Nothing but the lines from the top of the following entries through the line with "Experimentally, CoF2 (P42/mnm)" should be printed, exactly as they are.

### RAW DATA
┌──
Computed values

Q: What does MACE-MPA-0+D3(BJ) (machine-learned potential) give for rutile-type SiO₂ (at 8 GPa)?
A: The average volume per atom is 7.8 Å³/atom.
Experimentally, SiO2 (P42/mnm) at ambient pressure has a volume of 7.75 Å³/atom (diffraction).

Task: estimate the GGA-PBEsol result for SnMoO₅ in Pmn2₁.
Answer: average volume per atom 14.0 Å³/atom

Task: estimate the AM05 result for HfTa₂C₃ in P-3m1 (-3.6% biaxial strain in the (0001) plane).
Answer: average volume per atom 10.8 Å³/atom

Q: What does GGA-PBEsol give for SnSi₇ in R3?
A: The average volume per atom is 19.2 Å³/atom.

Q: What does GGA-PBEsol give for CoF2 in P42/mnm?
A: The average volume per atom is 11.3 Å³/atom.
Experimentally, CoF2 (P42/mnm) has a volume of 11.68 Å³/atom (diffraction).

Task: estimate the PET-OMat-S (machine-learned potential) result for NbW in Pm-3m.
Answer: average volume per atom 17.1 Å³/atom

Task: estimate the Stillinger-Weber (force field) result for zinc-blende CdS in F-43m.
Answer: average volume per atom 24.8 Å³/atom
When CdS (F-43m) is measured, the volume is 24.81 Å³/atom (diffraction).

Task: estimate the GGA-PBE result for Hf₅WCN₅ in P3m1 (at 8 GPa).
Answer: average volume per atom 11.3 Å³/atom

Q: What does GGA-PBEsol give for Ag₅CuSn₂ in Pm?
A: The average volume per atom is 17.5 Å³/atom.

Q: What does rev-vdW-DF2 give for VPt₂Se₆ in P-3m1?
A: The average volume per atom is 20.8 Å³/atom.

Task: estimate the GGA-PBE result for Li₂In₂SiGe₃O₁₂ in P1.
Answer: average volume per atom 12.4 Å³/atom

Q: What does r²SCAN give for Si₄Ge₃C in P-43m (+1.5% biaxial strain in the (001) plane)?
A: The average volume per atom is 18.4 Å³/atom.

Task: estimate the MACE-MPA-0 (machine-learned potential) result for SrPbTiSnO₆ in F-43m.
Answer: average volume per atom 13.1 Å³/atom

Q: What does GGA-PBEsol give for AsTaO₄ in Cmmm (at 3 GPa)?
A: The average volume per atom is 11.8 Å³/atom.

Task: estimate the PET-OMat-S (machine-learned potential) result for In₂PtBi₂ in C2/c (+1.2% biaxial strain in the (001) plane).
Answer: average volume per atom 26.8 Å³/atom

Q: What does GFN1-xTB (tight binding) give for 3C-SiC in F-43m (+1.5% biaxial strain in the (110) plane)?
A: The average volume per atom is 11.5 Å³/atom.
Experimentally, unstrained SiC (F-43m) has a volume of 10.35 Å³/atom (diffraction).

Task: estimate the rigid-ion Morse (force field) result for Sr2SnTiO6 in Fm-3m (at 10 GPa).
Answer: average volume per atom 12.1 Å³/atom

Q: What does SevenNet-l3i5 (machine-learned potential) give for Al4MgZnO8 in F-43m (-2% biaxial strain in the (111) plane)?
A: The average volume per atom is 9.5 Å³/atom.

Task: estimate the GGA-PBE result for Ba3HfZr2O9 in Cmmm.
Answer: average volume per atom 15.1 Å³/atom

Q: What does PBE+D3(BJ) give for trigonal Se in P3₂21 (-0.5% biaxial strain in the (0001) plane) (remark: doubtful: it relaxed to a cell whose proportions differ from the given one's by over 8%)?
A: The average volume per atom is 24.3 Å³/atom.
In experiments on unstrained Se (P3121), the volume is 26.10 Å³/atom (diffraction).

Q: What does SCAN give for cubic ZrC?
A: The average volume per atom is 13.0 Å³/atom.
As measured, it has a volume of 12.98 Å³/atom (298 K, diffraction).

Task: estimate the r²SCAN result for cubic perovskite CsCaBr₃.
Answer: average volume per atom 37.3 Å³/atom

Q: What does GGA-PBE give for LaAlSi in I41md?
A: The average volume per atom is 22.9 Å³/atom.

Task: estimate the Stillinger-Weber (force field) result for HgZnTe₂ in R3m.
Answer: average volume per atom 30.9 Å³/atom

According to LAK on r²SCAN geometries, a Zn atom (neighbours O at 1.87, 1.94, 1.95 and 2.06 Å; nearest metal Ga at 2.87 Å; 3.35 Å from the defect) at interstitial H (charge 0; as H on metal; nearest metals Zn at 1.8 Å, Zn at 1.8 Å, Zn at 2.5 Å, Zn at 2.6 Å and Ga at 2.8 Å) in amorphous InGaZnO4 of low density (5.53 g/cm³) (remark: a learned potential made the glass; the structure isn't a minimum in HSE06; the isotropic part lacks core polarization; this form is never the stable one in HSE06) has an A_iso(⁶⁷Zn) of -6.7 MHz, a principal ⁶⁷Zn hyperfine coupling constant of smallest magnitude of -4.1 MHz, a zinc-67 principal hyperfine parameter A of intermediate magnitude of -7.5 MHz and a largest-magnitude principal value of the ⁶⁷Zn hyperfine tensor of -8.6 MHz.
First-principles data

[r2SCAN+rVV10] Ba2Nb2O7 (Imma), (110) surface (remark: may be polar): surface energy = 1.03 J/m^2
[r2SCAN] Bi2Ge2S5 (Pnma), (301) surface: surface energy = 0.18 J/m^2
[r2SCAN+rVV10] CaSnTe2 (I41/amd), (101) surface: surface energy = 0.50 J/m^2
[r2SCAN] LiTi₄S₈ (F4̄3m), (100) face: surface energy = 0.33 J/m^2
[r2SCAN+U+rVV10] Mn(H₂PO₃)(H₂PO₂) (Cc), (201̄) face: surface energy = 0.26 J/m^2
[r2SCAN+rVV10] CsSnCl₃ (Pnma), (120) face: surface energy = 0.19 J/m^2
[r2SCAN+rVV10] SnS₂ (I4̄2d), (110) face: surface energy = 0.48 J/m^2
[r2SCAN] Ba₂Sr₂CuAsS₃ (P6₃/mmc), (112̄8) face: surface energy = 0.76 J/m^2
[r2SCAN] La₁₆TbIr₁₅O₄₈ (P1), (001) face (remark: perhaps lowered by a distortion): surface energy = 1.37 J/m^2
[r2SCAN+rVV10] Zn₃BeTe₄ (Pmn2₁), (110) face: surface energy = 0.43 J/m^2
[r2SCAN] Rh₃Zn₄ (R3̄), (101̄0) face: surface energy = 1.84 J/m^2
[r2SCAN] MgMo₂O₇ (P2₁/c), (112̄) face: surface energy = 0.34 J/m^2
Calculated properties

GW (G₀W₀@PBE) run on trigonal MgSe2Zn (P3m1), +2.25% uniaxial strain parallel to [0001] finished: theoretical band gap = 2.80 eV
BLYP run on tetragonal Pb2SeTe (P4/mmm), +0.75% uniaxial strain parallel to [110] finished: theoretical band gap = 0.33 eV [expt.: unstrained PbSe0.5Te0.5 (alloy, Fm-3m): band gap = 0.3 eV (300 K, optical gap)]
MS2 run on orthorhombic IrNiSi2 (Pmn2_1), +2.25% shear deformation between [100] and [001] finished: theoretical band gap = 0.00 eV
HSEsol run on YLuSi2O7 (C2) finished: theoretical band gap = 6.33 eV
LDA run on monoclinic GeSi9 (Cm) finished: theoretical band gap = 0.46 eV
PBE0@PBE run on trigonal Al3As2Sb (P3m1), +1.5% [1-100] uniaxial strain, lateral dimensions fixed finished: theoretical band gap = 1.59 eV
PBE run on tetragonal HfO6Pb2Ti (P4mm), at 10 gigapascals finished: theoretical band gap = 1.70 eV
WC run on InS, sheet finished: theoretical band gap = 1.59 eV
PBEsol run on tetragonal Ge4Si3Sn (P-4m2) finished: theoretical band gap = 0.18 eV
r2SCAN run on Ba2SnZrO6 (P4/mmm) finished: theoretical band gap = 3.01 eV [expt.: BaZr0.5Sn0.5O3 (alloy, Pm-3m): band gap = 4.2 eV (UV-vis diffuse reflectance at room temperature)]
PBEsol0 run on orthorhombic O9Pb3Ti2Zr (Pmm2), (001) in-plane biaxial strain of +2% finished: theoretical band gap = 4.08 eV
r2SCAN run on monoclinic N8Sc7Y (P2/m), (001) in-plane biaxial strain of -3% (remark: doubtful: so small a gap may close between the k-points) finished: theoretical band gap = 0.07 eV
{"compound": "cubic LaRa2AsO6", "space_group": "#225", "system": "elements: As and La", "method": "DFT (PBEsol)", "energy cost of the most favourable interchange of one arsenic atom and one lanthanum atom [eV]": 3.82}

| compound | symmetry | case | functional | remark | result |
|---|---|---|---|---|---|
| Pb2GeSe4 | Ama2 | - | LAK | doubtful: it includes the strain energy of another functional's geometry | formation energy -0.52 eV/atom |
| Cu4Cd2SnSiS2Se6 | Cm | - | PET-OMAD-S+D3(BJ) (machine-learned potential) | - | B0 73 GPa |
| URhIn | P-62m | - | r²SCAN | - | computed band gap 0.00 eV |
| La2Au4CuGa3 | P-4m2 | Pd_Au center (site 3 of 3), 25% Pd-doped | LDA | - | near-Fermi-level density of states (DOS, window half-width ≈ 0.4 eV) 0.573 states/eV per atom |
| Y3ScAl4 | P4/mmm | - | r²SCAN | - | unit cell dimension a 3.537 Å; unit-cell edge length c 14.27 Å; density ρ 3.904 g/cm^3; mean nearest-neighbour (NN) spacing 3.045 Å; minimum interatomic distance 2.934 Å |
| Ga6PAs5 (100) surface | C2 | d_slab = 6.0 Å | LDA | doubtful: it includes the strain energy of another functional's geometry | surface energy σ 0.86 J/m² |
| MoZn3 (111) surface | Pm-3m | d_slab = 11.0 Å | GGA-PBEsol | - | work function Φ 4.57 eV |
| Ti4NbAl5 | Cm | Si_Al center (next to 6 Al, 2 Nb and 4 Ti), 1 out of 15 | r²SCAN | - | unit cell dimension a 17.39 Å; unit-cell parameter b 2.899 Å; unit-cell edge length c 6.656 Å; doped-site bond distance d_avg, averaged over the 12 nearest neighbours 2.820 Å; lattice volume change on a per-atom basis -0.688 % |
| InGa2AsSb2 (010) surface | Cm | d_slab = 8.6 Å | HSEsol | - | computed band gap 1.34 eV |
| BaCo2Ga9 | P6/mmm | neutral V_Ga center (10-fold site), 24-atom host supercell, chemical potentials taken from the elemental phases | GGA-PBEsol | - | formation enthalpy 1.41 eV |
| Ca2CuZn4Ge3 | C222 | Ga_Ge center (4-fold site), 1 out of 9 | GGA-PBEsol | - | substitutional energy 0.01 eV |
| Ga6N5P | R3 | neutral V_N center (site 1 of 3), 24-atom host supercell, chemical potentials taken from the elemental phases | HSE06 | doubtful: it includes the strain energy of another functional's geometry | formation enthalpy 3.11 eV |
| Ag5InSn | P4/mmm | Ga_Sn center, 1 out of 4 | HSE06 | doubtful | near-Fermi-level density of states (DOS, window half-width ≈ 0.4 eV) 0.333 states/eV per atom |
| Co2PdAl3 (110) surface | P4/mmm | d_slab = 5.9 Å | r2SCAN+rVV10 | - | work function Φ 4.93 eV |
| MoCo2 (001) surface | Cmcm | d_slab = 10.2 Å | GGA-PBEsol | - | near-Fermi-level density of states (DOS, window half-width ≈ 0.2 eV) 1.209 states/eV per atom; spin polarization around the Fermi energy -20.55 %; maximum spin magnetic moment on a single atom 0.986 μB |
| Ag2Bi2O2SSe | P4mm | Pb_Bi center (site 2 of 2), 1 out of 8 | LDA | doubtful: it includes the strain energy of another functional's geometry | substitutional energy 0.40 eV |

| Crystal | Symmetry | Case | Functional | Remark | d_min(Zn-Se) at the Zn core [Å] | Length of the most extended zinc–selenium bond at the zinc core [Å] |
|---|---|---|---|---|---|---|
| ZnSe (zinc monoselenide) | F-43m | Shockley partial with its Burgers vector at 90° to the dislocation line, Burgers vector 1/6⟨112⟩, line along ⟨110⟩, glide plane (111), core structure: glide set, unreconstructed, dipole array with cores 19 Å apart | DFT-r2SCAN | not checked against measurements | 2.34 | 2.64 |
DFT results

According to rev-vdW-DF2, Fe2AsBr (space group P-6m2, no. 187) (external pressure of 15 GPa) has a net magnetic moment of 0.54 μB/atom. According to AM05, HgV2P4O14 (space group P-1, no. 2) has a net magnetic moment of 0.14 μB/atom. According to r²SCAN, NbCoCu (space group Imma, no. 74) (uniaxially strained by +1.2% along [001]) has a net magnetic moment of 0.73 μB/atom. According to r²SCAN, AuFeOS (space group R3m, no. 160) (+1.2% isotropic strain within the (0001) plane) has a net magnetic moment of 0.55 μB/atom. According to PBE+U, EuVGe3 (space group P63/mmc) has a net magnetic moment of 1.37 μB/atom. According to AM05, CoNiO2 (space group P2/m, no. 10) has a net magnetic moment of 0.00 μB/atom. At the GGA-PBE level, EuBi2O4Cl (space group P4/mmm) shows a net magnetic moment of 0.75 μB/atom. According to GGA-PBE, CoCu2Al (space group P4/mmm, no. 123) has a net magnetic moment of 0.32 μB/atom.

1. Cl₂CsLaTe (space group Cmcm): r²SCAN+rVV10 electron effective mass m_n* (density of states) 1.2 m₀, effective density of states for electrons at room temperature 3.4e+19 cm⁻³, energy difference between the first and second conduction bands 1.51 eV, effective hole mass 11 m₀, m*_DOS,h 11 m₀, effective density of states in the valence band at room temperature 9.1e+20 cm⁻³
2. U₂In₃Sn₃ intermetallic (space group Pmmm), Mössbauer signal from 119Sn nuclei: DFT (r2SCAN) site-averaged isomer shift δ_IS (CaSnO₃ or SnO₂ reference) 2.25 mm/s
3. Sr4PtZr3O12 (space group P-1): DFT (r2SCAN) rate of change of the band gap with pressure 22.6 meV/GPa, calculated bandgap volume deformation potential α_V -3.77 eV, calculated volume deformation potential of the minimum direct band gap -3.81 eV, incompressibility K 166 GPa
4. silver aluminum tin sulfide (AgAlSnS₄) (space group I4̄): DFT (r2SCAN) electron effective mass in the ab plane 0.28 m₀, m_e*[001] 0.39 m₀
5. tin vanadium fluoride (SnVF₂) (space group C2/m): r²SCAN+U+rVV10 heat of formation -1.98 eV per atom
6. C₂GeHf₄Si (space group P6̄m2): DFT (r2SCAN) real part of the dielectric constant at a wavelength of 633 nm 5.8, Im(ε) at 633 nm 19
7. magnesium chromium nitride (Mg₆CrN₅) (space group P6₃/mcm): DFT (r2SCAN) (remark: elastically unstable) ρ 3.00 g/cm³
8. Cu₂Mn₃O₂₄P₆V (space group P1): r²SCAN+U number of electrons in occupied 3p states per P atom 1.0, band center ε_3p − E_VBM of occupied P states -5.95 eV, number of electrons in occupied 2p states per O atom 5.0, band center ε_2p − E_VBM of occupied O states -3.79 eV
9. scandium zirconium nitride (Sc₄ZrN₅) (space group Immm): DFT (r2SCAN) bulk modulus B 224 GPa
10. barium magnesium germanide (Ba₃MgGe₂) (space group Ibam): DFT (r2SCAN) E_g (r2SCAN, no SOC) 0.27 eV
11. rubidium lithium cerium telluride (Rb₂Li₂CeTe₄) (space group C2/m): r²SCAN+rVV10 effective mass of holes in the b direction 1.4 m₀, effective hole mass along a direction 6° from the a axis 1.8 m₀, hole effective mass at 6 degrees from the direction perpendicular to the ab plane 5.2 m₀
12. potassium thallium indium chloride (KTl₂InCl₆) (space group R3̄): r²SCAN+rVV10 band center ε_5s − E_VBM of occupied In states -6.29 eV, number of electrons in occupied 5p states per In atom 1.4, number of electrons in occupied 3p states per Cl atom 5.5, band center ε_3p − E_VBM of occupied Cl states -1.51 eV
13. Sr₂Zn₃ intermetallic (space group Cmce): DFT (r2SCAN) worst-axis ρ_0λ 31.5 ×10⁻¹⁶ Ω m²
14. iron tin sulfide (Fe₃Sn₂S₂) (space group R3̄m): DFT (r2SCAN) iron site moment 2.55 μ_B
15. cesium lithium barium bromide (CsLiBaBr₄) (space group P2₁/m): r²SCAN+rVV10 shifted to the HSE06 gap n_∞ 1.75, optical dielectric constant 3.06, real part of the complex refractive index at 589 nm 1.78, optical birefringence (λ → ∞) 0.026, birefringence (λ = 589 nm) 0.027, Abbe number 36
16. La₂YGa₄ intermetallic (space group Immm): DFT (r2SCAN) optical absorption per unit volume of a small spherical particle in water between 400 and 700 nm 16 μm²/μm³, optical absorption per unit volume of a small spherical particle in water between 700 and 1350 nm 5.5 μm²/μm³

Computed values

Task: estimate the BEEF-vdW on rev-vdW-DF2 geometries result for an ordered monolayer of the phosphonic acid C11H25O3P (R-PO(OH)2 → RPO3H* + H*, R = undecyl, H* on a surface anion) on pristine m-HfO₂(1̄11) (2.29 molecules per nm², 1 per cell) (remark: not checked against measurements; protons moved, so the layer isn't quite the equation's product).
Answer: ΔE_rxn per molecule (vs uncoated surface + gas, negative if favourable) -3.62 eV

Q: What does BEEF-vdW on rev-vdW-DF2 geometries give for an ordered monolayer of the phosphonic acid C12H24F3O3P (R-PO(OH)2 → RPO3H* + ½ H2, R = 12,12,12-trifluorododecyl) on clean Mo(110) single-crystal surface (4.09 molecules per nm², 2 per cell) (remark: not checked against measurements)?
A: The ΔE_rxn per molecule (vs uncoated surface + gas, negative if favourable) is -2.96 eV and the work function of the bare surface is 4.80 eV.

Q: What does BEEF-vdW on rev-vdW-DF2 geometries give for an ordered monolayer of the sulfonic acid C18H38O3S (R-SO3H → RSO3* + ½ H2, R = octadecyl) on clean Cu(100) single-crystal surface (3.94 molecules per nm², 1 per cell) (remark: not checked against measurements)?
A: The ΔE_rxn per molecule (vs uncoated surface + gas, negative if favourable) is -2.03 eV and the work function of the bare surface is 4.77 eV.

Q: What does BEEF-vdW on rev-vdW-DF2 geometries give for an ordered monolayer of the carboxylic acid C3H6O2 (R-COOH → RCOO* + H*, R = ethyl, H* on a surface anion) on clean α-Al₂O₃(0001) surface (3.41 molecules per nm², 2 per cell) (remark: not checked against measurements; a surface atom has sunk, which raises the work function, and another form may be as low)?
A: The ΔE_rxn per molecule (vs uncoated surface + gas, negative if favourable) is -2.16 eV.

DFT results

At the PET-OMat-S (machine-learned potential) level, AlF5Fe (space group Immm) (uniaxial strain ∥ [010]: +2.25%, transverse dimensions constant) shows a strain-induced change in total energy of 2.586 meV atom⁻¹ and an axial stress under uniaxial loading (tensile positive) of 2.925 GPa.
└──
### ANSWER
Computed values

Q: What does MACE-MPA-0+D3(BJ) (machine-learned potential) give for rutile-type SiO₂ (at 8 GPa)?
A: The average volume per atom is 7.8 Å³/atom.
Experimentally, SiO2 (P42/mnm) at ambient pressure has a volume of 7.75 Å³/atom (diffraction).

Task: estimate the GGA-PBEsol result for SnMoO₅ in Pmn2₁.
Answer: average volume per atom 14.0 Å³/atom

Task: estimate the AM05 result for HfTa₂C₃ in P-3m1 (-3.6% biaxial strain in the (0001) plane).
Answer: average volume per atom 10.8 Å³/atom

Q: What does GGA-PBEsol give for SnSi₇ in R3?
A: The average volume per atom is 19.2 Å³/atom.

Q: What does GGA-PBEsol give for CoF2 in P42/mnm?
A: The average volume per atom is 11.3 Å³/atom.
Experimentally, CoF2 (P42/mnm) has a volume of 11.68 Å³/atom (diffraction).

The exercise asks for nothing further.